Connect proxies that send upstream traffic through a gateway aren't affected when you deploy terminating gateways. If you are using non-Envoy proxies as Connect proxies they will continue to work for traffic directed at services linked to a terminating gateway as long as they discover upstreams with the /health/connect endpoint.

»Running and Using a Terminating Gateway

For a complete example of how to enable connections from services in the Consul service mesh to services outside the mesh, review the terminating gateway tutorial.

»Terminating Gateway Configuration

Terminating gateways are configured in service definitions and registered with Consul like other services, with two exceptions. The first is that the kind must be "terminating-gateway". Second, the terminating gateway service definition may contain a Proxy.Config entry just like a Connect proxy service, to define opaque configuration parameters useful for the actual proxy software. For Envoy there are some supported gateway options as well as escape-hatch overrides.

Linking services to a terminating gateway is done with a terminating-gateway configuration entry. This config entry can be applied via the CLI or API.

Gateways with the same name in Consul's service catalog are configured with a single configuration entry. This means that additional gateway instances registered with the same name will determine their routing based on the existing configuration entry. Adding replicas of a gateway that routes to a particular set of services requires running the envoy subcommand on additional hosts and specifying the same gateway name with the service flag.

The services that the terminating gateway will proxy for must be registered with Consul, even the services outside the mesh. They must also be registered in the same Consul datacenter as the terminating gateway. Otherwise the terminating gateway will not be able to discover the services' addresses. These services can be registered with a local Consul agent. If there is no agent present, the services can be registered directly in the catalog by sending the registration request to a client or server agent on a different host.

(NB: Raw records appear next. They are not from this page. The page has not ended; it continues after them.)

In4Al3P4As3 (Cm), Ge substituting for P (site 3 of 4), 1 in 12 by r²SCAN+rVV10 -> substitution energy E<sub>sub</sub> 1.94 eV
BaCaRu<sub>2</sub>O<sub>8</sub> (#2), Cl<sub>O</sub> defect (4-fold site), sublattice concentration 1/24 by r²SCAN+D3(BJ) (remark: doubtful: it includes the strain energy of another functional's geometry) -> substitution energy E<sub>sub</sub> 0.67 eV
Ba<sub>4</sub>PtO<sub>6</sub> (#167), Rh<sub>Pt</sub> defect, sublattice concentration 1/4 by PET-OMat-S (machine-learned potential) -> substitution energy E<sub>sub</sub> -0.22 eV
V<sub>3</sub>B<sub>2</sub> (#127), As<sub>V</sub> defect (12-fold site), sublattice concentration 1/18 by PET-OMat-S (machine-learned potential) -> substitution energy E<sub>sub</sub> 1.92 eV
high-temperature hexagonal BaAl<sub>2</sub>O<sub>4</sub>, P<sub>O</sub> defect (5-fold site), sublattice concentration 1/24 by HSE06 hybrid DFT (remark: doubtful: it includes the strain energy of another functional's geometry) -> substitution energy E<sub>sub</sub> 6.86 eV
HfSnS<sub>4</sub> (#12), Cl<sub>S</sub> defect (next to 2 Hf and 1 Sn), sublattice concentration 1/24 by r²SCAN+rVV10 -> substitution energy E<sub>sub</sub> -1.14 eV
Ag<sub>2</sub>PdSn (#187), In<sub>Pd</sub> defect, sublattice concentration 1/9 by DFT-LDA (remark: doubtful: it includes the strain energy of another functional's geometry) -> substitution energy E<sub>sub</sub> -1.38 eV
NaMnBi (P4/nmm), Sn substituting for Bi, 1 in 8 by MS-B86bl (remark: doubtful: it includes the strain energy of another functional's geometry) -> substitution energy E<sub>sub</sub> 0.68 eV
AlB2-type MnB<sub>2</sub> (#191), Pd<sub>Mn</sub> defect, sublattice concentration 1/8 by DFT (PBEsol) (remark: not the ground state) -> substitution energy E<sub>sub</sub> 2.94 eV
CaPdSn (#157), Ag<sub>Pd</sub> defect (next to 6 Ca and 3 Sn), sublattice concentration 1/9 by r2SCAN meta-GGA -> substitution energy E<sub>sub</sub> 1.03 eV
pyrite-type PtP<sub>2</sub> (#205), Ni<sub>Pt</sub> defect, sublattice concentration 1/8 by MACE-MPA-0 (machine-learned potential) -> substitution energy E<sub>sub</sub> 1.42 eV
CoNi<sub>4</sub>Si<sub>10</sub> (#12), Ge<sub>Si</sub> defect (site 1 of 5), sublattice concentration 1/30 by DFT-LDA (remark: doubtful: it includes the strain energy of another functional's geometry) -> substitution energy E<sub>sub</sub> 0.59 eV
DFT results

substrate-free HfO2 film 5 cation layers thick, cut parallel to the (111) plane of the non-polar Pbcn crystal, indices w.r.t. 4.9×5.7×5.2 Å cell, O swapped for 2 F on both sides, 2× per side per 48 Å² by one-shot HSE06 on r²SCAN+rVV10 orbitals and geometries (remark: not checked against measurements; the k-mesh can miss a band edge) → ionisation energy (mean of both faces) 9.83 eV, electron affinity (mean of both faces) 3.28 eV, theoretical band gap (counting any surface states) 6.55 eV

Mg2FeRuB2 (space group F222) by DFT-r2SCAN -> total magnetic moment per atom 0.00 Bohr magnetons per atom
triclinic B1 Be1 Li1 O3 (space group P-1, No. 2) by DFT-r2SCAN -> total magnetic moment per atom 0.00 Bohr magnetons per atom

First-principles data

GeBi2Te4 [R-3m, rhombohedral], two-dimensional (2D) nanosheet, layer count 1 | DFT (LDA) | ionization potential: 5.4 eV
WSeS [C2/m, monoclinic], two-dimensional (2D) nanosheet, 2 layers thick | PBE+D3(BJ) | ionization potential: 5.0 eV
ordered PtS0.25Se1.75 [Pm, monoclinic], two-dimensional (2D) nanosheet, 2 layers thick | r2SCAN+rVV10 (remark: doubtful) | ionization potential: 5.5 eV
Ge (110) surface [I4/mmm, tetragonal], 12.2 Å slab, dangling bonds saturated with H | DFT (LDA) | ionization potential: 4.5 eV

Calculated properties

Formula	Space group	Case	Functional	Result	expt.
CuGaS4SrZn	P3_1	P atom occupying a S lattice site	the study of a defect (r2SCAN, along one configuration coordinate)	width of the acceptor-related luminescence band at room temperature 0.29 eV; defect electron-phonon coupling strength (Huang-Rhys S) 8.7	-
BaMoO3	P4/mmm	-	r2SCAN+U	ρ_calc 6.86 g/cm3	BaMoO3 (cubic perovskite, Pm-3m): density = 7.08 g/cm³ (theoretical density)
Ca2NiO6Te	P2_1/c	(011) surface	r2SCAN	surface energy σ 1.23 J/m2	-
CoPt3	Cmmm	-	r2SCAN	ρ_calc 18.57 g/cm3; energy above the lowest-energy combination of other phases 71 meV/atom; atomization energy per atom 5.51 eV per atom; total density of states (TDOS) at E_F 0.87 per eV per atom	-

DFT results

ZnTi4In5 (P4/mmm)
functional: vdW-DF3-opt2
density of states within about 0.2 eV of the Fermi level: 0.827 states/eV per atom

Simulation summary

PBEsol run on La3Y2Au3, (001) film, about 11 Å thick (on the ordered crystal's own axes), with Gd for the outermost Y finished: mean distance to the nearest neighbour = 3.006 Å, height between the outermost atoms = 9.887 Å, distance from a replaced site to the nearest atom of the rest of the film = 2.864 Å
HSE06 run on Ag2InGaTe4(100) [I-42m], 15.7 Å film finished: mean distance to the nearest neighbour = 2.718 Å, distance between the film's outermost nuclei = 15.47 Å, shortest distance between two atoms = 2.642 Å
HSE06 run on Ag2GeS2Te(010) [Imm2], 11.9 Å film finished: mean distance to the nearest neighbour = 2.370 Å, distance between the film's outermost nuclei = 9.939 Å, shortest distance between two atoms = 2.173 Å
PBEsol run on CaMn2NP, (100) film, about 7 Å thick (on the ordered crystal's own axes), with Zn for the outermost Mn finished: mean distance to the nearest neighbour = 2.001 Å, height between the outermost atoms = 5.999 Å, distance from a replaced site to the nearest atom of the rest of the film = 1.837 Å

All services registered in the Consul catalog must be associated with a node, even when their node is not managed by a Consul client agent. All agent-less services with the same address can be registered under the same node name and address. However, ensure that the node name for external services registered directly in the catalog does not match the node name of any Consul client agent node. If the node name overlaps with the node name of a Consul client agent, Consul's anti-entropy sync will delete the services registered via the /catalog/register HTTP API endpoint.

For a complete example of how to register external services review the external services tutorial.